Sunday, 18 October 2015

Block Buster (Microvision review)

Developer: Milton Bradley
Publisher: Milton Bradley
Released: 1979

Block Buster is a Breakout clone (1976, Arcades) and the pack-in game for the system at launch.


You control a paddle at the bottom of the screen and your objective is to use it to bounce a moving ball onto a grid of blocks at the top. If you manage to clear the entire screen the grid returns and the whole process simply repeats. You lose lives by missing the ball (i.e. letting it land below your paddle) and once you run out your score is displayed to show the total number of blocks hit. Before starting you can select how many lives you want (either 1, 3, 5, 7 or 9), the speed of the ball (Slow or Fast), as well as whether you want your paddle to consist of two or three pixels. The gameplay is incredibly challenging and even breaking half of the blocks is a major achievement! The main reason is that even in Slow mode the ball moves at stupidly high speeds; as soon as you press the Serve button it comes flying out of nowhere towards one corner of the screen and you have very little time to react. Another issue that hinders gameplay is the severe motion blur, particularly with your on-screen paddle. As mentioned above it can be made up of either two or three pixels but as you move it around from side-to-side it frequently appears as if your paddle has four pixels; as a result you'll miss many balls even though it appears that you hit it cleanly.
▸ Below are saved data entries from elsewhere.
Computed values

Compound & Space group & Method & Result & experimental value \\
\hline
monoclinic Cs$_2$H$_4$Mg & C2/m, No. 12 & r2SCAN & density ρ 2.94 g/cm^3; energy relative to the most stable decomposition products 26 meV/atom; cohesive energy (E$_{coh}$) 2.08 eV atom⁻¹ & - \\
monoclinic MoNaO$_6$Ta & Cm, No. 8 & r2SCAN+rVV10 & density ρ 5.48 g/cm^3; energy relative to the most stable decomposition products 73 meV/atom; cohesive energy (E$_{coh}$) 6.12 eV atom⁻¹ & - \\
Ba2IrNbO6 & P4/mmm & r2SCAN & density ρ 8.11 g/cm^3; energy relative to the most stable decomposition products 57 meV/atom; cohesive energy (E$_{coh}$) 6.04 eV atom⁻¹ & - \\
triclinic O$_{13}$TeTl$_2$V$_4$ & P1, No. 1 & r2SCAN & density ρ 4.78 g/cm^3; energy relative to the most stable decomposition products 42 meV/atom; cohesive energy (E$_{coh}$) 5.15 eV atom⁻¹ & - \\
tetragonal BeCoNiSi & P4$_2$/mmc, No. 131 & r2SCAN & density ρ 6.64 g/cm^3; energy relative to the most stable decomposition products 1 meV/atom; cohesive energy (E$_{coh}$) 4.97 eV atom⁻¹; DOS(E$_F$) 0.25 per eV per atom & - \\
tetragonal FeIr$_4$ & I4/mmm, No. 139 & r2SCAN & density ρ 19.84 g/cm^3; energy relative to the most stable decomposition products 47 meV/atom; cohesive energy (E$_{coh}$) 6.68 eV atom⁻¹; DOS(E$_F$) 0.78 per eV per atom & - \\
cubic Na$_3$SbSe$_3$ & P2$_1$3, No. 198 & r2SCAN & density ρ 3.88 g/cm^3; energy relative to the most stable decomposition products -21 meV/atom; cohesive energy (E$_{coh}$) 2.90 eV atom⁻¹ & - \\
cubic AsF$_6$Na & Pn$\bar{3}$, No. 201 & r2SCAN+rVV10 & density ρ 3.15 g/cm^3; energy relative to the most stable decomposition products 11 meV/atom; cohesive energy (E$_{coh}$) 3.80 eV atom⁻¹ & - \\
tetragonal La$_2$O$_4$Te$_3$Th$_2$ & I4/mmm, No. 139 & r2SCAN & density ρ 8.03 g/cm^3; energy relative to the most stable decomposition products 67 meV/atom; cohesive energy (E$_{coh}$) 6.52 eV atom⁻¹ & - \\
KSi2P3 & C2/c & r2SCAN+rVV10 & density ρ 2.34 g/cm^3; energy relative to the most stable decomposition products -86 meV/atom; cohesive energy (E$_{coh}$) 3.97 eV atom⁻¹ & - \\
orthorhombic Cs$_2$HfS$_2$Se & Cmcm, No. 63 & r2SCAN+rVV10 & density ρ 4.84 g/cm^3; cohesive energy (E$_{coh}$) 4.60 eV atom⁻¹ & - \\
monoclinic Ca$_4$IrN$_3$ & P2$_1$/m, No. 11 & r2SCAN+rVV10 & density ρ 4.61 g/cm^3; energy relative to the most stable decomposition products 19 meV/atom; cohesive energy (E$_{coh}$) 4.75 eV atom⁻¹; DOS(E$_F$) 0.10 per eV per atom & - \\
triclinic C$_4$K$_3$N$_4$O$_2$Tc & P$\bar{1}$, No. 2 & r2SCAN+rVV10 & density ρ 2.25 g/cm^3; cohesive energy (E$_{coh}$) 5.24 eV atom⁻¹ & - \\
cubic perovskite BiKO$_3$ & - & r2SCAN & density ρ 6.66 g/cm^3; energy relative to the most stable decomposition products 74 meV/atom; cohesive energy (E$_{coh}$) 3.55 eV atom⁻¹; DOS(E$_F$) 0.40 per eV per atom & - \\
NbTe4I & C2/m & r2SCAN+D4 & density ρ 5.85 g/cm^3; energy relative to the most stable decomposition products 12 meV/atom & - \\
rhombohedral In$_4$S$_4$SeZn & R3m, No. 160 & r2SCAN+rVV10 & density ρ 4.70 g/cm^3; energy relative to the most stable decomposition products 81 meV/atom; cohesive energy (E$_{coh}$) 3.40 eV atom⁻¹ & - \\
rhombohedral Cl$_3$CsSi & R3m, No. 160 & r2SCAN+rVV10 & density ρ 2.85 g/cm^3; energy relative to the most stable decomposition products 182 meV/atom; cohesive energy (E$_{coh}$) 3.42 eV atom⁻¹ & - \\
orthorhombic B$_4$ScV & Pmmm, No. 47 & r2SCAN & density ρ 4.35 g/cm^3; energy relative to the most stable decomposition products 30 meV/atom; cohesive energy (E$_{coh}$) 6.43 eV atom⁻¹; DOS(E$_F$) 0.11 per eV per atom & - \\
Ca2NF & I41/amd & r2SCAN+rVV10 & density ρ 3.12 g/cm^3; energy relative to the most stable decomposition products -81 meV/atom; cohesive energy (E$_{coh}$) 4.85 eV atom⁻¹ & - \\
hexagonal Cd$_2$Mg$_6$Rh & P$\bar{6}$2m, No. 189 & PBEsol & density ρ 4.42 g/cm^3; DOS(E$_F$) 0.36 per eV per atom & - \\
cubic PtSnZn & F$\bar{4}$3m, No. 216 & r2SCAN & density ρ 10.75 g/cm^3; energy relative to the most stable decomposition products 8 meV/atom; cohesive energy (E$_{coh}$) 3.96 eV atom⁻¹; DOS(E$_F$) 0.36 per eV per atom & - \\
tetragonal Ag$_2$Sn$_2$Sr & I4/mmm, No. 139 & r2SCAN & density ρ 7.00 g/cm^3; energy relative to the most stable decomposition products -13 meV/atom; cohesive energy (E$_{coh}$) 3.19 eV atom⁻¹; DOS(E$_F$) 0.32 per eV per atom & - \\
tetragonal N$_2$OScZr$_2$ & I4/mmm, No. 139 & PBE & density ρ 6.32 g/cm^3; energy relative to the most stable decomposition products 45 meV/atom; cohesive energy (E$_{coh}$) 7.16 eV atom⁻¹; DOS(E$_F$) 0.31 per eV per atom & - \\
wurtzite-kesterite Cu$_2$S$_4$SiZn & - & r2SCAN+rVV10 & density ρ 4.08 g/cm^3; energy relative to the most stable decomposition products -18 meV/atom; cohesive energy (E$_{coh}$) 4.06 eV atom⁻¹ & Cu2S4SiZn (orthorhombic, Pmn21): density 3.964 g/cm³ (calculated from X-ray cell) \\
Zn3InGaS5 & R3m & r2SCAN+rVV10 & density ρ 4.49 g/cm^3; energy relative to the most stable decomposition products 108 meV/atom; cohesive energy (E$_{coh}$) 3.38 eV atom⁻¹ & - \\
orthorhombic Be$_2$O$_3$Rb$_2$ & Immm, No. 71 & r2SCAN+rVV10 & density ρ 2.97 g/cm^3; cohesive energy (E$_{coh}$) 4.84 eV atom⁻¹ & - \\
trigonal H$_3$Rh$_2$ & P$\bar{3}$m1, No. 164 & r2SCAN & density ρ 9.50 g/cm^3; energy relative to the most stable decomposition products 80 meV/atom; cohesive energy (E$_{coh}$) 3.52 eV atom⁻¹; DOS(E$_F$) 0.58 per eV per atom & - \\
Pb4PtS3 & Pm-3m & r2SCAN & density ρ 9.25 g/cm^3; energy relative to the most stable decomposition products 71 meV/atom; cohesive energy (E$_{coh}$) 3.73 eV atom⁻¹; DOS(E$_F$) 0.10 per eV per atom & - \\
CsCl-type TcTi & - & PBEsol & density ρ 8.38 g/cm^3; DOS(E$_F$) 0.79 per eV per atom & - \\
cubic BaCoH$_6$Na & F$\bar{4}$3m, No. 216 & r2SCAN & density ρ 3.44 g/cm^3; energy relative to the most stable decomposition products -26 meV/atom; cohesive energy (E$_{coh}$) 2.88 eV atom⁻¹ & - \\
Be(N3)2 & P42/m & r2SCAN+rVV10 & density ρ 1.70 g/cm^3; energy relative to the most stable decomposition products 472 meV/atom; cohesive energy (E$_{coh}$) 4.53 eV atom⁻¹ & - \\
trigonal Al$_2$Ge$_2$La & P$\bar{3}$m1, No. 164 & r2SCAN+rVV10 & density ρ 5.04 g/cm^3; energy relative to the most stable decomposition products -30 meV/atom; cohesive energy (E$_{coh}$) 4.52 eV atom⁻¹; DOS(E$_F$) 0.35 per eV per atom & - \\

reaction Rh(EtCp)* + O* → Rh(cyclo[C(CHCH3)CHCHCHCH])* + OH* on Rh(111) by r²SCAN+rVV10//rev-vdW-DF2 (remark: the same calculation in rev-vdW-DF2 missed its lab check; the barrier may be too low, as DFT didn't follow the whole path; the slab's lower magnetic state isn't used) -> ΔE‡ from the separately adsorbed reactants 1.11 eV
monoclinic HfO2 (P2_1/c), Hf vacancy defect (Vac_{Hf}), charge -1, spin 1/2, about C1 symmetry, nucleus: Hf with 7 O at 1.91 to 2.73 Å, 2.73 Å from the atom with the most spin by DD-PBE0 on HSE06 geometries (remark: the state is in doubt) -> integrated spin magnetization in the atom's Voronoi volume -0.004 electrons
reaction Ir(EtCp)(cod)* + O* → Ir(cyclo[C(CHCH3)CHCHCHCH])(cod)* + OH* on Ir(111) precovered with 5.0 O per nm², 1.61 nm² cell, cod: 1,5-cyclooctadiene by rev-vdW-DF2 -> breaking C-H bond distance at the TS 1.40 Å, hydrogen-oxygen distance in the activated complex (bond being formed) 1.18 Å, absolute value of the transition-state imaginary frequency, frozen slab 1094 cm⁻¹, net atomic Bader charges summed over the adsorbate in the transition state 0.01 e, ZPE(TS) − ZPE(reactant state) -0.22 eV
CsCl-type LuHg (Pm-3m), r2SCAN-optimized geometry by r²SCAN + Boltzmann transport with a constant mean free path (remark: this method missed its lab check) -> normal Hall coefficient at 295 K (low field, negative for n-type conduction) 1.01 ×10⁻¹⁰ m³/C
silanol-terminated SiO2 (α-cristobalite, (101) face) with 4.9 single ≡Si–OH sites per nm², C atom (in C10H23MoN3; bonded to 3 H and N) of the adsorbed product of the step O-Mo(NtBu)2(NMe2)* + O → O-Mo(NtBu)2(NMeCH2)* + OH (earlier: Mo(NtBu)2(NMe2)2 binds at O-H and loses NMe2 as HNMe2), adsorbed at a surface density of 0.61 × 10¹⁴ per cm² by r²SCAN ΔSCF on r²SCAN+rVV10 geometries (remark: its lab check passed, but had no case like this; the product may have lower forms) -> BE(C 1s) relative to E_vac of the surface prior to adsorption (single-line experimental calibration) 291.79 eV
the gas-phase dissociation CoCl(OH) → Co(OH) + Cl by B2GP-PLYP-D3(BJ)//ωB97X-D3(BJ) (remark: not checked against measurements) -> 0 K bond dissociation energy 4.62 eV
α-Al2O3 (R-3c), Al-site W (W_{Al}), lowest-energy configuration for each charge state by DD-r²SCAN (remark: the supercell may bias an open shell's anisotropy; not checked against measurements) -> lowest of the three principal elastic dipole components, charge +1, Fermi level pinned to the VBM (positive = lattice dilation) 11.7 eV, intermediate principal double-force moment of the defect (elastic dipole, positive = expansive), charge +1, Fermi level at the top of the valence band 13.2 eV, P_1 in the +1 charge state for E_F = E_v (elastic dipole principal values ordered P_1 ≥ P_2 ≥ P_3, positive for dilatation of the crystal) 20.1 eV
free-standing (110) slab of tetragonal (P42/nmc) Hf0.5Zr0.5O2 with 6 cation layers, cations ordered in alternating Hf and Zr planes, 1 NH3 added to each face of the 26 Å² surface cell, Miller indices for a 3.6 × 3.6 × 5.2 Å cell by r²SCAN on r²SCAN+rVV10 geometries (remark: not checked against measurements; it may have no barrier to the lower form; only metastable) -> γ_surf (mean of both faces, relative to the crystal and free NH3 at 0 K) 1.2 J m-2, ΔE vs. bulk m-phase (P21/c) and free NH3 at 0 K 446.5 meV per cation, adsorption energy per NH3 relative to the bare film (negative if favorable) -1.148 eV
dissociation of adsorbed SiH2I into adsorbed SiH2 and I on Ni/Si-terminated NiSi(010) (b < a < c setting) by harmonic transition-state theory on optB88-vdW//rev-vdW-DF2 (remark: the same calculation in rev-vdW-DF2 missed its lab check on barriers) -> log10 of the rate constant of the forward reaction in s⁻¹ at 200 °C 9.4, log10 of the rate constant of the forward reaction in s⁻¹ at 300 °C 9.9, log10 of the rate constant of the forward reaction in s⁻¹ at 400 °C 10.2, log10 of the reverse rate constant in s⁻¹ at 300 °C, per site at unit coverages 3.6
bare Si(100), with buckled dimers (p(2×2)), F atom (bonded to Si, and to Si of the surface) of intact adsorbed SiMe3F, coverage 0.85 per nm² by PBEsol ΔSCF on r²SCAN+rVV10 geometries (remark: its lab check passed, but had no case like this; at best metastable, as a reacted form is lower) -> BE(F 1s) relative to E_vac of the surface prior to adsorption (single-line experimental calibration) 692.33 eV
bulk Ru (P63/mmc), etch reaction Ru(s) + 3 Hhfac(g) → Ru(hfac)3(g) + 1.5 H2(g) by RPBE//r²SCAN+rVV10 (remark: only r2SCAN+rVV10 has a lab check's verdict) -> net reaction energy per atom removed 1.28 eV
aqueous cleavage of the Si-P bond of SiH2(OH)-PH2 (a cluster model of phosphorus-doped silicon) by HF, 3 additional explicit H₂O, etchant at 1 mol L⁻¹, associative reaction path by ωB97M-V/SMD//B3LYP-D4 (remark: this method missed its lab check) -> Gibbs energy of activation at 25 °C taken as the largest increase from the reactants or any preceding minimum 54.3 kJ/mol, log10 of the Eyring rate constant per bond (s⁻¹) at 25 °C and 1 M etchant 3.3, log_10 of the per-bond second-order Eyring rate constant (M⁻¹ s⁻¹) at 25 °C in the dilute limit 3.3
Simulation summary

Formula & Symmetry & System & Theory & Remark & Result \\
\hline
(10-10) Y3RhGa3Si2 surface & P-62m, No. 189 & film thickness 5.9 Å & DFT (PBEsol) & - & workfunction 3.34 eV \\
Ba2Pt4GeSb3 & P-4m2 & - & r2SCAN meta-GGA & - & lattice parameter along the a axis 4.717 Å; lattice parameter c 10.55 Å; calculated density 10.56 g/cc; average nearest-neighbor distance ⟨dNN⟩ 2.847 Å; average bond length from Ba to its 18 closest atoms 3.608 Å \\
Si7C3Ge4 & P1, No. 1 & - & r2SCAN meta-GGA & - & electronic density of states near the Fermi level (within about 0.4 eV) 0.070 states/eV per atom \\
ZrWGe & Pnma, No. 62 & - & MS1 & - & electronic density of states near the Fermi level (within about 0.4 eV) 0.405 states/eV per atom \\
TaW6 & I4/mmm & Mn substituting for W (site 3 of 3), 1 in 30 & DFT (PBEsol) & - & lattice parameter along the a axis 3.160 Å; lattice parameter c 22.16 Å; ⟨d⟩ from the doped site to its 8 NNs 2.709 Å; atomic volume change ΔΩ/Ω0 -0.718 % \\
(110) AgCuSn surface & F-43m, No. 216 & film thickness 6.4 Å & optB86b-vdW & doubtful & electronic density of states near the Fermi level (within about 0.2 eV) 0.404 states/eV per atom \\
Rb3LuSc2Po6 & C2/m, No. 12 & - & r2SCAN meta-GGA & - & formation energy per atom -1.24 eV per atom \\
ordered Sn0.75Si0.25O2 & P-4m2, No. 115 & - & LAK & doubtful & mh* (harmonic average over directions) 3.457 m_e \\
TiV2NiSi2 & R-3m, No. 166 & - & HSE06 hybrid DFT & doubtful: it includes the strain energy of another functional's geometry & formation energy per atom -0.04 eV per atom \\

It's a constant source of annoyance and you'll feel as if you're fighting against the game due to the lack of control. Finally, if you move your paddle to the extreme left or right it disappears out of view apart from a singular pixel; it's a ridiculous design decision as you're left helpless at times as you try to quickly move the controller knob to reach for a ball. If you do happen to get on a roll it's likely through luck rather than pure skill which isn't very gratifying.

Block Buster is a great idea that's let-down by underpowered technology (specifically the poor LCD screen) and some questionable control decisions. Perhaps if the difficulty and speed was lessened to cater to the handheld's limitations it could have been fun but instead the developers tried to make it punch way above its weight.



Random trivia: The game was released in France as Casse Brique.